YORKTON - An icon of Canadian film has died.
Norman Jewison, the acclaimed Canadian-born director whose films included the Oscar-winning "In the Heat of the Night," has died at age 97.
Jewison, a three-time Oscar nominee who in 1999 received an Academy Award for lifetime achievement, has had a definite impact of film in this country and that impact rippled to the Yorkton Film Festival, said YFF executive director Randy Goulden.
“His impact is significant, she said.
Jewison, was honoured by Canada in 2003 with a Governor General’s Performing Arts Award. He founded the Canadian Film Centre in 1988.
Goulden said the training centre has been integral in terms of creating Canadian filmmakers.

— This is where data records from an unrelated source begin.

crystal  space group  theory  mean frequency of the polar vibrations [cm⁻¹]
Gd3Y13O24  P1  derived from displacements and Berry phases for the dielectric response (r2SCAN)  308
ZnNi9O10  P-1  derived from displacements and Berry phases for the dielectric response (r2SCAN+U)  351
Bi2CuFeO6  R3  derived from displacements and Berry phases for the dielectric response (r2SCAN+U)  126
LiNbO3-type FeScO3  R3c  derived from displacements and Berry phases for the dielectric response (r2SCAN+U)  319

Calculated properties

[r2SCAN] ordered In0.8Ga0.2P0.4As0.6 (C2, no. 5): a-axis lattice constant = 13.23 Å, unit-cell edge length b = 5.938 Å, unit cell dimension c = 9.371 Å, crystal density = 5.190 g/cm³, avg. NN distance rNN = 2.497 Å, lattice angle β of the conventional cell = 134.8 °
[PBEsol] Al2CuPt2Ti (P2/m, no. 10), (1 1 0) surface plane, 3.8 Å thick (remark: doubtful): density of states N(E) averaged over approximately EF ± 0.2 eV = 0.830 states/eV per atom
[r2SCAN+SOC] NbTaTi (P3m1, no. 156), neutral antisite Ta on the Nb sublattice (Ta(Nb)), supercell of 27 atoms: density of states N(E) averaged over approximately EF ± 0.4 eV = 1.357 states/eV per atom
[r2SCAN] K2TiNbO6 (P4mm): spin polarisation of the electronic states near the Fermi level = -64.13 %, largest on-site spin moment = 0.350 μ_B
[PBEsol] ordered Cd0.5Hg0.5S0.5Te0.5 (Pm, no. 6), neutral missing Cd atom (v(Cd)) (next to 2 S and 2 Te), pure-element reservoirs, 24-atom supercell: energy of formation = 2.44 eV
[r2SCAN] Ta4SnC2P (P-6m2): density of states N(E) averaged over approximately EF ± 0.2 eV = 0.375 states/eV per atom
[PET-OMAD-S (machine-learned potential)] LuLa3Te2SeS (Pm, no. 6): polycrystalline shear wave velocity = 1.747 km/s, Debye temperature from elastic constants = 192.9 K
[r2SCAN] Pd3PtTe8 (P-3m1, no. 164), In substitutional on Pd (In(Pd)) (site 2 of 2), 1-in-9 replacement: a-axis lattice constant = 4.077 Å, unit cell dimension c = 21.48 Å, average bond length at the dopant site (6 nearest neighbors) = 2.938 Å, change in average atomic volume = 1.907 %
[r2SCAN] CuPt3Sc3Ge2 (P-62m, no. 189), (10-10) surface plane, 5.7 Å thick: vacuum work function = 3.88 eV
[HISS+SOC] HgGeSe (P21/m), (100) surface, 3.9 Å film: computed smallest direct gap = 1.919 eV
[HSE12s] GaIrCaBa (R3m, no. 160), neutral antisite Ca on the Ba sublattice (Ca(Ba)), supercell of 28 atoms: density of states N(E) averaged over approximately EF ± 0.4 eV = 0.675 states/eV per atom
[PBEsol] MoNb5Ti2 (I4/mmm, no. 139), (1 0 0) surface plane, 4.6 Å thick: computed band gap = 0.00 eV
[LDA] Ga3Se2S (P3m1), As substituting for Se (site 4 of 4), 1 in 12 (remark: doubtful: it includes the strain energy of another functional's geometry): substitution energy E_sub = 1.59 eV
[SCAN] ordered PbS0.25Se0.75 (C2/m, no. 12), (0 1 0) surface plane, 6.4 Å thick (remark: doubtful: it includes the strain energy of another functional's geometry): surface energy = 0.54 J m⁻²
[r2SCAN+rVV10] Ni2Si (P4/nmm, no. 129), (1 0 0) surface plane, 15.3 Å thick: density of states N(E) averaged over approximately EF ± 0.2 eV = 0.279 states/eV per atom
[r2SCAN] SrSeV2O8 (C2/m, no. 12) (remark: doubtful: two programs disagree under PBEsol): optical constant k at λ = 589 nm = 0.000, optical constant k at λ = 193 nm = 1.275
[SG4] SrLi2Se2 (P-3m1, no. 164): lowest optical phonon frequency at Γ (imaginary shown as negative) = 100.9 cm⁻¹, ⟨ε∞⟩ = 5.016, mean long-wavelength refractive index = 2.240, optical birefringence (extraordinary minus ordinary) = -0.003
[rMS-RPBEl] PuOF (P4/nmm), (100) surface, 9.8 Å film: net magnetic moment μ = 1.67 μB/atom
[MACE-MPA-0 (machine-learned potential)] ordered Cs0.5K0.5NaTe (P-3m1, no. 164): elastic constant C44 = 9.00 GPa, Poisson's ratio (Voigt–Reuss–Hill average) = 0.216, longitudinal acoustic velocity (polycrystalline average) = 2.775 km/s, polycrystalline shear wave velocity = 1.669 km/s, Debye temperature from elastic constants = 163.2 K
[GAM] Ag2BeGeSe4 (I-4, no. 82), S substitutional on Se (S(Se)), 1-in-16 replacement (remark: doubtful: it includes the strain energy of another functional's geometry): substitution energy E_sub = -0.19 eV
[HSE06+D3(BJ)] Pd3Se4 (C2/m, no. 12): computed band gap = 0.00 eV
[r2SCAN+SOC] Ga9Cu2Ca3 (Immm, no. 71), Si substitutional on Ga (Si(Ga)) (6-fold site), Si doping level: 2.78%: density of states N(E) averaged over approximately EF ± 0.4 eV = 0.264 states/eV per atom
[r2SCAN+D3(BJ)] InScSe3 (Cmc2_1, no. 36): a-axis lattice constant = 3.884 Å, unit-cell edge length b = 19.16 Å, unit cell dimension c = 6.856 Å, crystal density = 5.165 g/cm³, avg. NN distance rNN = 2.642 Å, mean In–neighbor distance (3 nearest neighbors) = 2.595 Å
[rVV10] SiN2 (Pa-3, no. 205): computed width of the largest electronic gap close to EF = 5.413 eV, computed energy of the lowest unoccupied state relative to the highest occupied state = 5.413 eV
[r2SCAN+D3(BJ)] ScTeS2 (P2_1/m, no. 11): mean S–neighbor distance (5 nearest neighbors) = 2.733 Å
[r2SCAN] CuAg3Ge2S6 (P1): formation energy per atom = -0.31 eV atom⁻¹
[r2SCAN] ordered In0.8Al0.2P0.8As0.2 (Imm2, no. 44), Ru substitutional on In (Ru(In)) (site 3 of 4), 1-in-20 replacement: computed width of the largest electronic gap close to EF = 0.399 eV, computed energy of the lowest unoccupied state relative to the highest occupied state = 0.210 eV
[mBEEF] Fe3As (P6_3/mmc, no. 194), (10-10) surface plane, 8.7 Å thick: vacuum work function = 4.57 eV
[PET-OMat-S (machine-learned potential)] CrHfP (Pnma, no. 62), (0 0 1) surface plane, 14.9 Å thick: surface energy = 2.11 J m⁻²
[DD-r2SCANH] Cd3K3OCl8 (P1, no. 1), middle impurity pair (remark: doubtful): computed width of the largest electronic gap close to EF = 4.361 eV
[HSE06] Sc3BiC (R-3m): computed band gap = 0.00 eV
[PBEsol] HgGeS (P3m1, no. 156), (11-20) surface plane, 8.9 Å thick: VBM depth below vacuum = 4.88 eV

“It has provided training to Canadians who want to go into film-making,” she said, adding that trickles down to some of the entries over the years at YFF having a connection to the training.
Jewison’s 1967's "In the Heat of the Night," starred Rod Steiger as a white racist small-town sheriff and Sidney Poitier as a Black detective from Philadelphia. The production won the Academy Award for best picture while Steiger took home the best-actor Oscar.
Goulden said the film was one with a message which is still important tearing down racial prejudices to work together.
“He (Jewison) was one of the first to bring it to the forefront to get us thinking about it,” she said.
Jewison received two other Oscar nominations, for “Fiddler on the Roof” and “Moonstruck”.
Goulden said while Jewison found great success in Hollywood “he still never forgot about his Canadian roots.
Jewison and his wife also created the Norman & Margaret Jewison Charitable Foundation, which provides dollars to film.
“Every year we get funding from the Jewison Foundation,” said Goulden.
That support has included the Director Fiction Award program presented by Norman & Margaret Jewison Charitable Foundation.